We are a generation equipped with faster, almost immediate forms of communication. How we use it is dependent on the individual. We see it happen to famous and even the not-so-famous persona’s where the verbal attacks are ruthless, malicious, and personal. Is this life? This digital platform allows scrutiny on so many levels and turns off-the-cuff Timeline scandal into a media parade which (if there’s enough interest) has the potential to make its way onto our TV screens and radio. Indirectly, internet thugs provide free PR to anyone who cares.
You could say the insight is perpetuated by our media but is that reason enough for people to taunt and ridicule another human being because their tweet was not an opinion we agreed with, or because we think we might know better? In a face-to-face situation, would you attack them as you do behind your phone or computer screen? And if it is your online persona, who is the mastermind behind it all?
A generation of vultures awaiting the carcass of someone we don’t know personally so we can feed off of the negativity that will come from their situation as “shits and giggles”. Vultures – that’s what we are. We’re stuck in our own utopia, fueled by nothing but hatred for people we might never get to meet; and for what?

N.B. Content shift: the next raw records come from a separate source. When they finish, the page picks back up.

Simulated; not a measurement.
{"property": "how strain changes a hop's barrier", "host": "monoclinic ZrO2", "formula": "ZrO2", "defect": "an interstitial Na", "symbol": "Na_i", "method": "Plane-wave PAW DFT, in a supercell of 144 sites with one k-point away from Γ, Gaussian smearing of 0.01 eV and no symmetry, at 0 K and without vibrations, dispersion or spin–orbit coupling. The starts are the lowest form and the highest saddle of the lowest path for long-range travel that a search with elastic bands had found in r²SCAN, without strain and with an older build. r²SCAN relaxed the atoms to 0.005 eV/Å without strain, and to 0.01 at each strain of the series. The saddle, to twice those forces, came from a minimum-mode search that tested its curvature and order once but not its ends, and was mostly followed by relaxations across that mode and our own Newton steps along it. HSE06 and PBEsol each moved the atoms again, without strain. Each method has its own lattice and elastic constants, and its cutoff's middle is 570 eV in r²SCAN, 510 eV in HSE06 and 510 eV in PBEsol. Each relaxed cell was searched for lower electronic states. A strained one starts from the unstrained structure and magnetic order, so another form may come lower under strain. Dipoles come from the stress less the perfect supercell's, averaged over the defect's own symmetry. Charged formation energies have Kumagai and Oba's correction, with r²SCAN's static permittivity and its slope in the strain. Their dipoles take the band edge's own slope, in place of the program's estimated offset. A barrier is a plain difference of energies.", "known_error": "This kind missed its check against measurements. The main methods missed five measured migration volumes, all small, by 93% of their mean size on average. Only one was in a host with a gap, germanium, where r²SCAN has the right sign but over twice the size. No saddle's anisotropy was checked.", "definitions": "Strain and stress are positive in tension. The conventional cell's a lies along x and its b in the plane of x and y, and tensors are listed as xx, yy, zz, yz, xz and xy. The elastic dipole is minus the formation energy's slope in the strain, with the atoms' chemical potentials fixed. The relaxation volume is that energy's slope in the pressure, where 1 Å³ is 6.24 meV/GPa. It's the crystal's change of volume at a fixed number of sites. A charged defect's values depend on where its electrons go, and have the Fermi level tied to the valence band's top unless they name the conduction band. Where a strain splits either edge, dipoles and slopes take its mean. The barrier is the saddle's energy over the lowest form's, which needn't lie beside it, and leaves out the defect's formation. The migration dipole is the saddle's less the mean over the lowest form's orientations, and a positive migration volume means that pressure raises the barrier. Under biaxial strain the crystal is a film on the named plane with a free face, and under uniaxial stress a bar along the named direction with free sides, both by linear elasticity.", "notes": ["Another saddle on the path lay within 0.15 eV of this one, and could become the highest under strain.", "Another path's top lay within 0.15 eV of this saddle, and could come lower under strain.", "This charge needn't be the stable one at a given Fermi level.", "Without strain, one such path runs only within one plane, or any equivalent one, and the search found none as low that spreads further."], "host_crystal": {"space_group": "P2_1/c", "a_b_c_Å": {"r²SCAN": [5.153, 5.225, 5.33], "HSE06": [5.15, 5.197, 5.323], "PBEsol": [5.128, 5.211, 5.296]}, "β_in_r²SCAN_degrees": 99.4, "volume_per_atom_Å3": {"r²SCAN": 11.8, "HSE06": 11.71, "PBEsol": 11.63}, "bulk_modulus_GPa": {"r²SCAN": 176, "HSE06": 203, "PBEsol": 170}, "elastic_constants_in_r²SCAN_GPa": {"C11": 320, "C12": 175, "C13": 88, "C15": 48, "C22": 399, "C23": 166, "C25": -6, "C33": 248, "C35": 9, "C44": 86, "C46": -10, "C55": 89, "C66": 130}, "band_gap_eV": {"r²SCAN": 4.15, "HSE06": 5.3, "PBEsol": 3.59}, "gap_under_pressure_meV_per_GPa": {"r²SCAN": 0.8, "HSE06": -3.6, "PBEsol": 6.0}}, "lowest_form": {"charge": 1, "net_spin_μB": 0, "structure_in_r²SCAN": {"point_group_within_0.1_Å": "1", "in_words": "One Na lies between the sites, with 5 O at 2.05 to 2.27 Å, 1 Zr at 2.46 Å, 1 Zr at 2.71 Å and 2 Zr at 2.88 to 2.91 Å.", "nearest_atoms_Å": ["Na 0.00 0.00 0.00", "O 0.59 1.18 -1.57", "O 1.13 -1.61 -0.59", "O -1.81 -1.05 0.49", "O 0.03 1.92 1.14", "O 0.56 -0.65 2.10", "Zr -1.28 0.47 2.04", "Zr 2.38 -0.01 -1.31", "Zr -0.71 2.67 -0.80", "Zr -0.69 -2.71 -0.81"]}, "Bader_charges_and_volumes_in_r²SCAN": "Na +0.82 e and 6.1 Å³; the perfect host's O -1.34 e and 12.7 Å³; the perfect host's Zr +2.69 e and 10.0 Å³", "elastic_dipole_eV": {"r²SCAN": [5.8, 11.1, 9.4, 0.3, -4.6, -2.0], "HSE06": [6.5, 11.6, 10.5, 0.5, -4.6, -1.9], "PBEsol": [5.4, 10.9, 9.1, 0.1, -4.4, -2.1]}, "relaxation_volume_Å3": {"r²SCAN": 8.4, "HSE06": 7.9, "PBEsol": 8.4}, "relaxation_volume_with_the_Fermi_level_at_the_conduction_band_Å3": {"r²SCAN": 8.5, "HSE06": 7.3, "PBEsol": 9.4}}, "saddle": {"charge": 1, "net_spin_μB": 0, "structure_in_r²SCAN": {"point_group_within_0.1_Å": "1", "in_words": "One Na lies between the sites, with 2 O at 1.97 to 2.03 Å, 3 O at 2.23 to 2.43 Å and 3 Zr at 2.65 to 2.83 Å. One Zr lies between the sites, with 6 O at 1.98 to 2.25 Å and 1 Na at 2.65 Å. One O has 1 Na at 1.97 Å and 3 Zr at 2.05 to 2.12 Å, and lies 0.54 Å from a site of O, which in the perfect crystal has 4 neighbours at a mean 2.21 Å. A site of Zr, which in the perfect crystal has 7 neighbours at a mean 2.16 Å, is empty, with 6 O at 2.10 to 2.36 Å and 1 O at 2.78 Å from its middle. The host's other largest moves are O by 0.49 Å.", "nearest_atoms_Å": ["O -1.44 0.97 1.20", "Na 0.42 0.66 0.60", "Zr 0.95 -0.75 -1.57", "O 1.26 -2.59 -0.94", "O 2.17 -0.04 -0.13", "Zr -2.65 -0.48 1.98", "O -0.56 0.65 -1.54", "O 1.63 -1.50 -3.38", "Zr -0.50 2.29 2.54", "Zr -2.26 1.74 -0.60", "O 2.10 0.88 -2.49", "O 1.34 1.15 2.58", "O 0.82 -1.41 1.80", "O -0.92 -1.91 -2.01", "O -1.68 -2.04 0.85", "Zr 2.58 -0.53 2.00"]}, "Bader_charges_and_volumes_in_r²SCAN": "Na +0.84 e and 6.6 Å³; Zr +2.55 e and 10.3 Å³; O -1.34 e and 11.7 Å³", "elastic_dipole_eV": {"r²SCAN": [15.6, 23.0, 13.9, 7.8, -0.2, -4.3], "HSE06": [17.1, 24.3, 16.5, 7.6, -0.8, -4.5], "PBEsol": [15.3, 22.0, 14.0, 7.6, 0.1, -4.3]}, "relaxation_volume_Å3": {"r²SCAN": 13.5, "HSE06": 14.1, "PBEsol": 13.9}, "relaxation_volume_with_the_Fermi_level_at_the_conduction_band_Å3": {"r²SCAN": 13.7, "HSE06": 13.6, "PBEsol": 14.9}}, "hop": {"largest_moves_between_its_ends": "Na by (-0.9, -2.3, -0.1) Å", "barrier_eV": {"r²SCAN": 2.47, "HSE06": 2.49, "PBEsol": 2.32}, "migration_dipole_eV": {"r²SCAN": [9.8, 11.9, 4.4, 7.8, 4.4, -4.3], "HSE06": [10.6, 12.8, 6.0, 7.6, 3.8, -4.5], "PBEsol": [9.9, 11.2, 4.9, 7.6, 4.5, -4.3]}, "migration_volume_Å3": {"r²SCAN": 5.1, "HSE06": 6.3, "PBEsol": 5.5}, "slopes_of_the_barrier": {"meV_per_%_of_biaxial_strain": {"(0 0 1)": {"r²SCAN": -157, "HSE06": -161, "PBEsol": -148}}, "meV_per_%_of_strain_under_uniaxial_stress": {"[1 0 0]": {"r²SCAN": -21, "HSE06": -28, "PBEsol": -24}}}, "classical_rates_with_an_assumed_prefactor_of_1e13_per_s": {"at_400_°C": {"log10_of_hops_per_s": {"r²SCAN": -5.5, "HSE06": -5.6, "PBEsol": -4.4}, "factor_at_1_GPa_of_pressure": {"r²SCAN": 0.58, "HSE06": 0.51, "PBEsol": 0.55}, "range_of_the_methods_in_decades": 1.2}}}, "agreement_of_the_methods": "Each of the defect's volumes and slopes has 3 methods. Of the 7 that aren't close to zero, they agree on every sign, and their range is a median 9% of the largest size.", "series_in_r²SCAN": {"hydrostatic_pressure": {"volume_change_%": [-1.5, 0.0, 1.5], "pressure_GPa": [2.44, 0.0, -2.84], "lowest_form": {"mean_distance_from_Na_to_its_5_nearest_O_Å": [2.137, 2.151, 2.169]}, "saddle": {"mean_distance_from_Na_to_its_2_nearest_O_Å": [1.991, 1.999, 2.007]}, "barrier_eV": [2.544, 2.467, 2.369]}, "biaxial_strain_on_(0 0 1)": {"strain_%": [-2.0, -1.0, 0.0, 1.0, 2.0], "stress_GPa": [-7.99, -4.03, 0.0, 3.92, 7.67], "volume_change_per_unit_strain": 0.99, "lowest_form": {"mean_distance_from_Na_to_its_5_nearest_O_Å": [2.142, 2.143, 2.151, 2.161, 2.173]}, "saddle": {"mean_distance_from_Na_to_its_2_nearest_O_Å": [1.981, 1.989, 1.999, 2.009, 2.022]}, "barrier_eV": [2.769, 2.62, 2.467, 2.307, 2.144]}, "uniaxial_stress_along_[1 0 0]": {"strain_%": [-1.0, 0.0, 1.0], "stress_GPa": [-2.08, 0.0, 2.22], "volume_change_per_unit_strain": 0.52, "lowest_form": {"mean_distance_from_Na_to_its_5_nearest_O_Å": [2.144, 2.151, 2.159]}, "saddle": {"mean_distance_from_Na_to_its_2_nearest_O_Å": [1.993, 1.999, 2.005]}, "barrier_eV": [2.484, 2.467, 2.441]}}, "run_times": ["r²SCAN relaxation and search for lower states of the perfect supercell, in the DFT code (144 atoms): 147 s on 8 vCPUs (AMD EPYC).", "r²SCAN relaxation and search for lower states, in the DFT code (145 atoms): 193 s on 8 vCPUs (AMD EPYC).", "r²SCAN relaxations and searches for lower states under strain of the perfect supercell, in the DFT code, 3 runs (144 atoms): 333 to 593 s each on 8 vCPUs (AMD EPYC).", "r²SCAN relaxations and searches for lower states under strain, in the DFT code (145 atoms): 1,248 s on 8 vCPUs (AMD EPYC).", "r²SCAN saddle search and search for lower states, in the DFT code (145 atoms): 665 s on 8 vCPUs (AMD EPYC).", "r²SCAN saddle searches and searches for lower states under strain, in the DFT code (145 atoms): 1,660 s on 8 vCPUs (AMD EPYC).", "HSE06 relaxation and search for lower states of the perfect supercell, in the DFT code (144 atoms): 37 s on one H200.", "HSE06 relaxation and search for lower states, in the DFT code (145 atoms): 30 s on one H200.", "HSE06 saddle search and search for lower states, in the DFT code (145 atoms): 33 s on one H200.", "PBEsol relaxation and search for lower states of the perfect supercell, in the DFT code (144 atoms): 89 s on 8 vCPUs (AMD EPYC).", "PBEsol relaxation and search for lower states, in the DFT code (145 atoms): 77 s on 8 vCPUs (AMD EPYC).", "PBEsol saddle search and search for lower states, in the DFT code (145 atoms): 111 s on 8 vCPUs (AMD EPYC)."]}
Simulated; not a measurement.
{"formula": "ScZrIr2", "space_group": "P4/mmm", "property": "relaxed structure and formation energy", "method": {"name": "r²SCAN", "program": "our DFT code", "known_error": "On alloys and other crystals with few anions or none in our tests, it missed measured formation enthalpies by 0.05 eV per atom and volumes by 1.5% on average. Its competing phases and elements may have used any of our builds. Put on one zero, their energies agreed within 0.13 meV per atom in nine of ten, but about one magnetic run in fifty ended in another state."}, "notes": ["A learned potential took the relaxation's first steps, and DFT finished it. No distortion of lower symmetry was looked for, except any that an order of spins or orbitals brings, so the crystal may be unstable against one.", "The values with spin–orbit coupling rest on a further run, with no atom moved. All the others leave it out. In our tests on six compounds, our DFT code and VASP differed by 0.01 eV per atom on average in the coupling's effect on the formation energy.", "The hull is built from a list of measured and predicted phases of these elements, in the same method. Most of those were relaxed by a learned potential and then loosely by DFT, which in a few left the potential's cell as it was.", "In our tests the cohesive energies of 22 transition metals missed by 0.4 eV per atom on average, and a compound carries its elements' errors in proportion.", "The states at the Fermi level are averaged over about 0.1 eV.", "The formation energy is relative to hcp Sc (ferromagnetic in r²SCAN, unlike the real metal; the moments lower that metal by about 40 meV per Sc atom), ω-Zr (lower in r²SCAN than its usual form) and fcc Ir."], "structure": {"cell": {"a": 3.142, "c": 6.971}, "sites": [["Sc", "1a", 0, 0, 0], ["Zr", "1b", 0, 0, 0.5], ["Ir", "2h", 0.5, 0.5, 0.2474]], "relaxed_in": "r²SCAN", "before_relaxation": {"source": "a guess, made by putting other elements into a known structure and scaling its cell", "space_group": "P4/mmm", "cell": {"a": 3.24, "c": 6.688}, "sites": [["Sc", "1a", 0, 0, 0], ["Zr", "1b", 0, 0, 0.5], ["Ir", "2h", 0.5, 0.5, 0.2678]]}}, "values": {"formation_energy_eV_per_atom": -0.998, "energy_above_hull_meV_per_atom": 49, "cohesive_energy_eV_per_atom": 6.99, "band_gap_eV": 0.0, "states_at_fermi_level_per_eV_per_atom": 0.52, "unenhanced_sommerfeld_coefficient_mJ_per_K2_per_mol_of_atoms": 1.23, "density_g_per_cm3": 12.57, "volume_Å3_per_atom": 17.2, "magnetic_order": "none", "formation_energy_with_spin_orbit_eV_per_atom": -0.983, "band_gap_with_spin_orbit_eV": 0.0, "states_at_fermi_level_with_spin_orbit_per_eV_per_atom": 0.52, "dimensions_of_bonding": 3, "is_polar": false, "nearest_neighbours_Å": {"Sc–Ir": 2.81, "Zr–Ir": 2.83}, "neighbours": {"Sc": "8 Ir at 2.81 Å, 4 Sc at 3.14 Å and 2 Zr at 3.49 Å", "Zr": "8 Ir at 2.83 Å, 4 Zr at 3.14 Å and 2 Sc at 3.49 Å", "Ir": "4 Sc at 2.81 Å, 4 Zr at 2.83 Å and 4 Ir at 3.14 Å"}, "lowest_mixture_of_other_formulas": [{"formula": "ScIr", "space_group": "Pm-3m", "share_of_atoms": 0.5, "formation_energy_eV_per_atom": -1.122, "structure_is_from": "the Materials Project"}, {"formula": "ZrIr", "space_group": "Cmcm", "share_of_atoms": 0.5, "formation_energy_eV_per_atom": -0.972, "structure_is_from": "the Materials Project"}], "energy_above_that_mixture_meV_per_atom": 49}, "notes_on_the_results": {"notes": ["Another structure of this formula, one built by analogy with a form of ScZrCo₂, in space group Fm-3m, lies 7 meV per atom above the crystal.", "No lower state came from starting with parallel or opposed spins."]}, "run_times": {"relaxation_and_ground_state": ["The learned potential PET-MAD, first guess at the structure, which DFT may not use (4 atoms): 8 s on 4 vCPUs (AMD EPYC).", "Our DFT code, r²SCAN single point, 10 runs: from 9 s (4 atoms, 512 k-points, light settings) to 32 s (8 atoms, 256 k-points, spin-polarised, light settings) on 4 vCPUs, summing to 2.7 min.", "Our DFT code, r²SCAN relaxation (4 atoms, 576 k-points, 6 steps): 21 s on 4 vCPUs (Intel Xeon).", "Our DFT code, r²SCAN relaxation (4 atoms, 3,072 k-points, 5 steps): 15 s on 16 vCPUs (Intel Xeon).", "Our DFT code, r²SCAN single point with band energies (4 atoms, 648 k-points, bands at 286 k-points): 14 s on 4 vCPUs (Intel Xeon).", "Our DFT code, r²SCAN single point with density of states (4 atoms, 2,000 k-points): 19 s on 4 vCPUs (AMD EPYC).", "Our DFT code, r²SCAN+SOC single point with density of states (4 atoms, 2,000 k-points): 19 s on 16 vCPUs (Intel Xeon).", "Together these used 24 vCPU-minutes."]}}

0.1654, 0.5291], ["Ga", 0.3336, 0.4993, 0.5286], ["Ga", 0.4994, 0.8329, 0.5281], ["Ga", 0.4964, 0.33, 0.5298], ["Ga", 0.6658, 0.6647, 0.5282], ["Ga", 0.8336, 0.0019, 0.5275], ["Ga", 0.6678, 0.1673, 0.5276], ["Ga", 0.8299, 0.5012, 0.5281], ["Ga", 0.0022, 0.8319, 0.527], ["Ga", 0.9999, 0.3309, 0.5265], ["N", 0.0, 0.5, 0.5147], ["N", 0.1667, 0.8333, 0.5147], ["N", 0.0, 0.0, 0.5147], ["N", 0.1667, 0.3333, 0.5147], ["N", 0.3333, 0.6667, 0.5147], ["N", 0.3333, 0.1667, 0.5147], ["N", 0.5, 0.5, 0.5147], ["N", 0.6667, 0.8333, 0.5147], ["N", 0.5, 0.0, 0.5147], ["N", 0.6667, 0.3333, 0.5147], ["N", 0.8333, 0.6667, 0.5147], ["N", 0.8333, 0.1667, 0.5147], ["Ga", 0.0, 0.5, 0.4741], ["Ga", 0.1667, 0.8333, 0.4741], ["Ga", 0.0, 0.0, 0.4741], ["Ga", 0.1667, 0.3333, 0.4741], ["Ga", 0.3333, 0.6667, 0.4741], ["Ga", 0.3333, 0.1667, 0.4741], ["Ga", 0.5, 0.5, 0.4741], ["Ga", 0.6667, 0.8333, 0.4741], ["Ga", 0.5, 0.0, 0.4741], ["Ga", 0.6667, 0.3333, 0.4741], ["Ga", 0.8333, 0.6667, 0.4741], ["Ga", 0.8333, 0.1667, 0.4741], ["N", 0.1667, 0.6667, 0.4608], ["N", 0.3333, 1.0, 0.4608], ["N", 0.1667, 0.1667, 0.4608], ["N", 0.3333, 0.5, 0.4608], ["N", 0.5, 0.8333, 0.4608], ["N", 0.5, 0.3333, 0.4608], ["N", 0.6667, 0.6667, 0.4608], ["N", 0.8333, 1.0, 0.4608], ["N", 0.6667, 0.1667, 0.4608], ["N", 0.8333, 0.5, 0.4608], ["N", 0.0, 0.8333, 0.4608], ["N", 1.0, 0.3333, 0.4608], ["Ga", 0.1667, 0.6667, 0.4202], ["Ga", 0.3333, 1.0, 0.4202], ["Ga", 0.1667, 0.1667, 0.4202], ["Ga", 0.3333, 0.5, 0.4202], ["Ga", 0.5, 0.8333, 0.4202], ["Ga", 0.5, 0.3333, 0.4202], ["Ga", 0.6667, 0.6667, 0.4202], ["Ga", 0.8333, 1.0, 0.4202], ["Ga", 0.6667, 0.1667, 0.4202], ["Ga", 0.8333, 0.5, 0.4202], ["Ga", 0.0, 0.8333, 0.4202], ["Ga", 1.0, 0.3333, 0.4202], ["N", 0.0, 0.5, 0.407], ["N", 0.1667, 0.8333, 0.407], ["N", 0.0, 0.0, 0.407], ["N", 0.1667, 0.3333, 0.407], ["N", 0.3333, 0.6667, 0.407], ["N", 0.3333, 0.1667, 0.407], ["N", 0.5, 0.5, 0.407], ["N", 0.6667, 0.8333, 0.407], ["N", 0.5, 0.0, 0.407], ["N", 0.6667, 0.3333, 0.407], ["N", 0.8333, 0.6667,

We underestimate our words. We don’t know their full impact on the target neither the repercussions. Lord forbid a lawsuit is issued against you for defamation of character for the fouls tweets you post. Would “Its just twitter” cut it in the court of law?
So here we ask you: is the hierarchy of strangers we’re so obsessed with, fueled by verification ticks and number of followers,worth losing the very thing that makes us human; our ubuntu?
P.S. That ‘Unfollow’ button can become your best friend for the sake of world peace. Hit it with the utmost fake swag you could possibly exhibit.